The PDP national chairman said continuous dialogue was needed for a stronger partnership among the party’s stakeholders.
He maintained that the need for PDP to reclaim lost grounds in the South West required the full support of party leaders like Obasanjo.
Tukur expressed gratitude to Obasanjo for his manner of approach and for presenting his grievances on issues in the PDP South West.
“I thank you for your gesture and I pray that we shall all continue to dialogue and partner, so we can move our party forward,” he said.
Tukur also said there was the need for PDP to attain success in the governorship elections coming up in Ekiti and Osun States and the subsequent elections in 2015.
This, according to him, was critical to reclaiming lost grounds in the South West zone of the country.
On issues raised by Obasonjo in the letter on the state of PDP in the South West, Tukur said the crisis within the PDP in the zone preceded his emergence as the party`s national chairman.
He insisted that the party`s National Executive Committee and the National Working Committee were never part of the problems in the South West PDP.
He said: “We came in when we were threatened with contempt of court charges for not obeying the court’s order to dissolve the south-west zonal executive and remove some officers of the party.
“We complied with the court orders because of our belief in the rule of law and to avoid consequences of disobeying such orders.”
Tukur’s letter reads in full:
“It is an honour that you deemed it fit and proper to intimate me with an issue important to your mind and our party in the South-west zone.
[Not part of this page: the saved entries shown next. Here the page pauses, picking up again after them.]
| Crystal | Space group | Theory | Optical anisotropy Δn |
|---|---|---|---|
| Cs11AgAl4F24 | R3 | ML-r²SCAN, of the electrons alone, at long wavelengths | 0.000 |
| Sn2Ge2O7 | C2 | ML-r²SCAN | 0.093 |
| SrBi5O7F3 | Cmc21 | ML-r²SCAN | 0.138 |
| DyTlTeO6 | P-31c | ML-r²SCAN+U and HSE06 | 0.119 |
| TlSnHF6 | Cm | ML-PBEsol+U | 0.038 |
| Ga2Si4H3O13 | P-1 | ML-HSE | 0.043 |
| Y2ZnO4 | C2/m | ML-r²SCANh, of the electrons alone, at long wavelengths | 0.047 |
| Cd2In3TiS8 | R-3m | ML-HSE | 0.069 |
| La2ZnO4 | Fd-3m | ML-HSE | 0.007 |
| Sr2SiSe3S | P21/m | ML-HSE | 0.051 |
| NiMgCoF6 | C2/c | ML-HSE | 0.017 |
| K2ZnF4 | I4/mmm | ML-r²SCAN+U and HSE06 | 0.004 |
| ScAgTeSe | Pm | ML-r²SCAN and r²SCAN+rVV10 | 0.246 |
| CuMg2InTe4 | I-42m | ML-r²SCAN and r²SCAN+rVV10 | 0.048 |
| Zn2CrNbO6 | Fm-3m | ML-HSE | 0.006 |
| BaCoSiO4(OH) | P212121 | ML-r²SCAN+U and HSE06 | 0.040 |
| Ca2Fe3Mo3ClO15 | P1 | ML-HSE06, on the structure from r²SCAN, of the electrons alone, at long wavelengths | 0.104 |
| Be4Te3Se | P-1 | ML-HSE | 0.011 |
| SbO(PO4) | P4/n | ML-PBEsol, of the electrons alone, at long wavelengths | 0.045 |
| GdVO3 | Cmcm | ML-HSE | 0.079 |
| As7Ta3O18 | P1 | ML-r²SCAN | 0.146 |
| SrLuGaO5 | C2/c | ML-r²SCAN | 0.071 |
| Sr6AsPN2 | P-1 | ML-r²SCAN | 0.092 |
| NaSr2BiO | P4/mmm | ML-r²SCAN | 0.221 |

compound	theory	remark	result
In0.6875Ga0.3125As0.4375Sb0.5625–AlSb heterointerface, (001) orientation, at the in-plane lattice constant of In0.875Al0.125As	ML-HSE06 with spin–orbit coupling	this method failed a lab check	valence-band edge of In0.6875Ga0.3125As0.4375Sb0.5625 above that of AlSb 0.28 eV
AlGaSb (Al fraction 0.1875)–InAs heterointerface, (001) orientation, at the in-plane lattice constant of ZnTe	ML-HSE06 with spin–orbit coupling	this method failed a lab check	valence-band edge of Al0.1875Ga0.8125Sb above that of InAs 0.53 eV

A fitted model's guesses for possibly hypothetical materials (not calculations).

Compound  Method  Remark  Electron barrier from the first layer into the second [eV]
GaP0.5625As0.4375/InAs, strained to InAs (001)  ML-HSE06 + spin-orbit coupling  this method failed a lab check  -0.39
Cd0.5625Zn0.4375Se/Hg0.375Zn0.625S0.3125Te0.6875, strained to GaAs (001)  ML-HSE06 + spin-orbit coupling  this method failed a lab check  0.08
GaP0.9375As0.0625/Ga0.9375In0.0625As, strained to InP (110)  ML-HSE06 + spin-orbit coupling  this method failed a lab check  -0.23
Ge0.9375Si0.0625/Ge0.0625Si0.9375, strained to Si0.78125Ge0.21875 (001)  ML-HSE06 + spin-orbit coupling  this method failed a lab check  -0.44
Sn0.0625Si0.9375/Ge0.28125Si0.71875, strained to Si0.75Ge0.25 (110)  ML-HSE06 + spin-orbit coupling  this method failed a lab check  0.12
In0.3125Al0.375Ga0.3125Sb/In0.75Al0.25As0.75Sb0.25, strained to GaSb (001)  ML-HSE06 + spin-orbit coupling  this method failed a lab check  -0.83
In0.375Ga0.625As0.8125Sb0.1875/Al0.9375In0.0625As, strained to GaSb (001)  ML-HSE06 + spin-orbit coupling  this method failed a lab check  0.71
In0.625Ga0.375As0.9375P0.0625/In0.875Al0.125P on InP(110)  ML-HSE06 + spin-orbit coupling  this method failed a lab check  0.43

## ZrTi2GaAs [P4/mmm]
ML-r2SCAN results
ε_2^inter(5 eV): 9.9

## Ba3Zr2U6Zn6Ge9 [R3, rhombohedral]
ML-r2SCAN results
ε_2^inter(5 eV): 8.9

## ScMg3In [R3m, rhombohedral]
ML-r2SCAN results
ε_2^inter(5 eV): 4.08

## Ba2AuZn4In3 [P-4m2, tetragonal]
ML-r2SCAN results
ε_2^inter(5 eV): 4.71

## Hf2Mn [P-3m1, trigonal]
ML-r2SCAN results
ε_2^inter(5 eV): 8.45

## Ta5Nb5Al2 [C2/m, monoclinic]
ML-r2SCAN results
ε_2^inter(5 eV): 13.6

## MnAl5Ga3Ge9Pd3 [P2/m]
ML-r2SCAN results
ε_2^inter(5 eV): 8.7

## BaNa2Ga2Ge2 [Immm, orthorhombic]
ML-r2SCAN results
ε_2^inter(5 eV): 6.04

## Sc2FeNiGe4 [P1, triclinic]
ML-r2SCAN results
ε_2^inter(5 eV): 11.1

## TiNbPt2 [F222]
ML-r2SCAN results
ε_2^inter(5 eV): 12.3

## SrCa3Pt2 [Pmc21, orthorhombic]
ML-r2SCAN results
ε_2^inter(5 eV): 4.73

## La2NbNiSn3Au7 [Pmmn]
ML-r2SCAN results
ε_2^inter(5 eV): 7.54

## Ag6Zn8Si [R-3, rhombohedral]
ML-r2SCAN results
ε_2^inter(5 eV): 3.38

## Ca12Ir2Rh [Cmce, orthorhombic]
ML-r²SCAN+rVV10 results
ε_2^inter(5 eV): 2.69

## Al2Ga5Cu3Sn25 [P4/mmm, tetragonal]
ML-r2SCAN results
ε_2^inter(5 eV): 2.60

## TiAl6Zn2GaIr2 [P63/mmc, hexagonal]
ML-r2SCAN results
ε_2^inter(5 eV): 11.8

## AgCrRhSn [F-43m, cubic]
ML-r2SCAN results
ε_2^inter(5 eV): 8.13

## V3Co2Si7 [P2/m, monoclinic]
ML-r2SCAN results
ε_2^inter(5 eV): 18.3

## Ba2TiYO6 [Fm-3m, cubic]
ML-r²SCAN+U results
ε_2^inter(5 eV): 1.71

## Y5ScCu4 [P4/mmm, tetragonal]
ML-r2SCAN results
ε_2^inter(5 eV): 7.12

## La3IrPt2Si3 [P-62m]
ML-r2SCAN results
ε_2^inter(5 eV): 10.1

## MnFe4Al2P [I4/mcm, tetragonal]
ML-r2SCAN results
ε_2^inter(5 eV): 8.27

## Ca2La6Y3Mg4Pd10 [F222, orthorhombic]
ML-r2SCAN results
ε_2^inter(5 eV): 6.25

## Sc4Ti7Ga7Co8Ir9 [Pmmm, orthorhombic]
ML-r2SCAN results
ε_2^inter(5 eV): 10.7

## Sc2NiPd [P21/m]
ML-r2SCAN results
ε_2^inter(5 eV): 7.98

## NbTa2C2 [R-3m]
ML-r2SCAN results
ε_2^inter(5 eV): 11.0

## Sr2CaY [P4mm, tetragonal]
ML-r2SCAN results
ε_2^inter(5 eV): 2.18

## Y2NiPt3 [Pmm2, orthorhombic]
ML-r2SCAN results
ε_2^inter(5 eV): 6.95

## MgTi3Al3Ni12Pd2 [R3m, rhombohedral]
ML-r2SCAN results
ε_2^inter(5 eV): 7.14

## Pd6Fe5Ga [Cmmm]
ML-r2SCAN results
ε_2^inter(5 eV): 6.32

## Y3Ru2 [R-3, rhombohedral]
ML-r2SCAN results
ε_2^inter(5 eV): 6.23

## SrNb2Cr9 [R-3m, rhombohedral]
ML-r2SCAN results
ε_2^inter(5 eV): 9.4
Approximate values from a learned model for materials that may not exist:

Q: What does ML-r²SCAN+rVV10 give for TlBr3 (space group No. 148)?
A: The mh (∥ ab) is 3.4 m_e.

Task: estimate the ML-DFT-r2SCAN result for VAgSeS (space group No. 156).
Answer: mh (∥ ab) 2.29 m_e

Q: What does ML-DFT-r2SCAN give for P2MgO6 (space group No. 136)?
A: The mh (∥ ab) is 1.75 m_e.

Task: estimate the ML-DFT-r2SCAN result for Cs2NaAlF6 (space group R-3m).
Answer: mh (∥ ab) 15.9 m_e

Task: estimate the ML-r²SCAN+U result for KRb4Ni2AgF12 (space group R-3).
Answer: mh (∥ ab) 19.9 m_e

Q: What does ML-DFT-r2SCAN give for PbNiCrO6 (space group No. 163)?
A: The mh (∥ ab) is 5.4 m_e.

Task: estimate the ML-DFT-r2SCAN result for TlNpO2(SeO3) (space group No. 194).
Answer: mh (∥ ab) 26.9 m_e

Task: estimate the ML-DFT-r2SCAN result for CdZnSe2 (space group No. 156).
Answer: mh (∥ ab) 0.72 m_e

Q: What does ML-r²SCAN+rVV10 give for Sr2GaGeSeS2 (space group No. 154)?
A: The mh (∥ ab) is 1.39 m_e.

Task: estimate the ML-DFT-r2SCAN result for RbKZnF4 (space group No. 107).
Answer: mh (∥ ab) 1.66 m_e

Task: estimate the ML-r²SCAN+rVV10 result for Ca3MnI8 (space group No. 148).
Answer: mh (∥ ab) 2.68 m_e

Q: What does ML-r²SCAN+U give for Mn3FeSb2(PS4)6 (space group R3)?
A: The mh (∥ ab) is 4.2 m_e.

1. orthorhombic TmPtGa(001) surface (Pnma): ML-DFT (r2SCAN) surface energy per unit area 1.63 J m⁻²
2. tetragonal InGaS2(112) surface (I4/mcm): ML-DFT (r2SCAN) surface energy per unit area 0.23 J m⁻²
3. tetragonal Na2BeSiO4(112) surface (I-4): ML-r2SCAN+rVV10 surface energy per unit area 1.26 J m⁻²
4. Sr2GaMoO5N (Cc), (010) surface: ML-DFT (r2SCAN) surface energy per unit area 0.94 J m⁻²
5. monoclinic Ni2Rh3(001) surface (C2/m): ML-DFT (r2SCAN) surface energy per unit area 2.38 J m⁻²
6. orthorhombic Tl2CdCl4(013) surface (Pnma): ML-r2SCAN+rVV10 surface energy per unit area 0.25 J m⁻²
7. trigonal Cd3SSe2(11-21) surface (P3m1): ML-r2SCAN+rVV10 surface energy per unit area 0.60 J m⁻²
8. Ag2MgSiTe4 (I-42m), (110) surface: ML-DFT (r2SCAN) surface energy per unit area 0.37 J m⁻²
9. orthorhombic Ti7WMnO(001) surface (C2221): ML-DFT (r2SCAN) surface energy per unit area 2.19 J m⁻²
10. hexagonal CaPd3Ga2(21-30) surface (P6/mmm): ML-DFT (r2SCAN) surface energy per unit area 1.33 J m⁻²
11. cubic Ta3Al2Se(111) surface (P4132): ML-DFT (r2SCAN) surface energy per unit area 1.64 J m⁻²
12. tetragonal NdThSb2(001) surface (I41/amd): ML-r2SCAN+rVV10 surface energy per unit area 0.78 J m⁻²
13. triclinic C15H17N3O(10-1) surface (P-1): ML-r2SCAN+rVV10 surface energy per unit area 0.12 J m⁻²
14. cubic Zr4Ni5Sn4(210) surface (P-43m): ML-DFT (r2SCAN) surface energy per unit area 1.93 J m⁻²
15. tetragonal AgCuHgSnTe4(123) surface (I-4): ML-DFT (r2SCAN) surface energy per unit area 0.32 J m⁻²
16. monoclinic Cu8Pd21Pt7(010) surface (C2/m): ML-DFT (r2SCAN) surface energy per unit area 1.80 J m⁻²
17. monoclinic Pd2AlTe3(201) surface (Cc): ML-r2SCAN+rVV10 surface energy per unit area 0.56 J m⁻²
18. monoclinic Lu2GeO5(100) surface (P21/c): ML-DFT (r2SCAN) surface energy per unit area 0.91 J m⁻²
19. cubic B8SbAs7(110) surface (F-43m): ML-DFT (r2SCAN) surface energy per unit area 1.43 J m⁻²
20. orthorhombic Zr13Ge3B20(010) surface (Pmmm): ML-DFT (r2SCAN) surface energy per unit area 1.67 J m⁻²
21. hexagonal BaAg3Zn2(10-10) surface (P6/mmm): ML-r2SCAN+rVV10 surface energy per unit area 0.91 J m⁻²
22. monoclinic Ni8AgIr3Pd3Au(001) surface (Cm): ML-DFT (r2SCAN) surface energy per unit area 1.21 J m⁻²
23. rhombohedral Na5Ca2(01-18) surface (R-3m): ML-DFT (PBEsol) surface energy per unit area 0.30 J m⁻²
24. monoclinic BiHgO2F(101) surface (P21/m): ML-r2SCAN+D4 surface energy per unit area 0.39 J m⁻²
25. orthorhombic Pd2Te2S(001) surface (Pmmn): ML-r2SCAN+rVV10 surface energy per unit area 0.22 J m⁻²
26. monoclinic Bi3Te4(100) surface (C2/m): ML-r2SCAN+rVV10 surface energy per unit area 0.24 J m⁻²
27. LuScTc2 (Fm-3m), (311) surface: ML-DFT (PBEsol) surface energy per unit area 1.60 J m⁻²
28. triclinic Y2Hf3SiSnO13(010) surface (P-1): ML-r2SCAN+rVV10 surface energy per unit area 1.46 J m⁻²
29. Ta4Ir5 (I4/mmm), (102) surface: ML-DFT (r2SCAN) surface energy per unit area 2.78 J m⁻²
30. V2O3F4 (Pcca), (010) surface: ML-r2SCAN+rVV10 surface energy per unit area 0.16 J m⁻²
31. rhombohedral Gd3InO6(11-23) surface (R-3): ML-DFT (r2SCAN) surface energy per unit area 1.26 J m⁻²
32. orthorhombic CdSeO3(001) surface (Pnma): ML-r2SCAN+rVV10 surface energy per unit area 0.56 J m⁻²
Properties predicted by machine learning for known or invented materials (not simulated directly):

Ca3UO6 (R-3), (01-12) surface | ML-r2SCAN | surface energy σ 1.01 J/m²
CdPt₄Se₅ (P-4m2, no. 115), temperature: 300 | ML-r2SCAN | direction-averaged phonon thermal conductivity of the isotopically pure crystal at 300 K from the Boltzmann transport equation with r2SCAN 12.0 W/(m K)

It is my wish and prayer that such cordial and positive relationship will continue between your good self; former President and former Chairman of the Board of Trustees of our great party on one hand, and my humble self, the National Chairman of our party on the other hand.
“Buruji Kasamu came to limelight in politics as a result of the role he played in the politics of Ogun state where both of you come from. He later became a rallying point in the South-west following the Courts’ Orders in the series of cases brought about as a result of disagreements among leaders of the party in the South-west, and Ogun State in particular.
“In my opinion, Buruji became a rallying point because of the absence of a zonal executive in the South-west. This vacuum in the South-west has made him the person to whom many members in all the chapters of the party in the zone approach for one form of assistance or the order.
“We came in when we were threatened with contempt of court charges for not obeying the court’s order to dissolve the South-west zonal executive and remove some officers of the party.
“We complied with the court’s orders because of our belief in the rule of law and to avoid consequences of disobeying such orders.”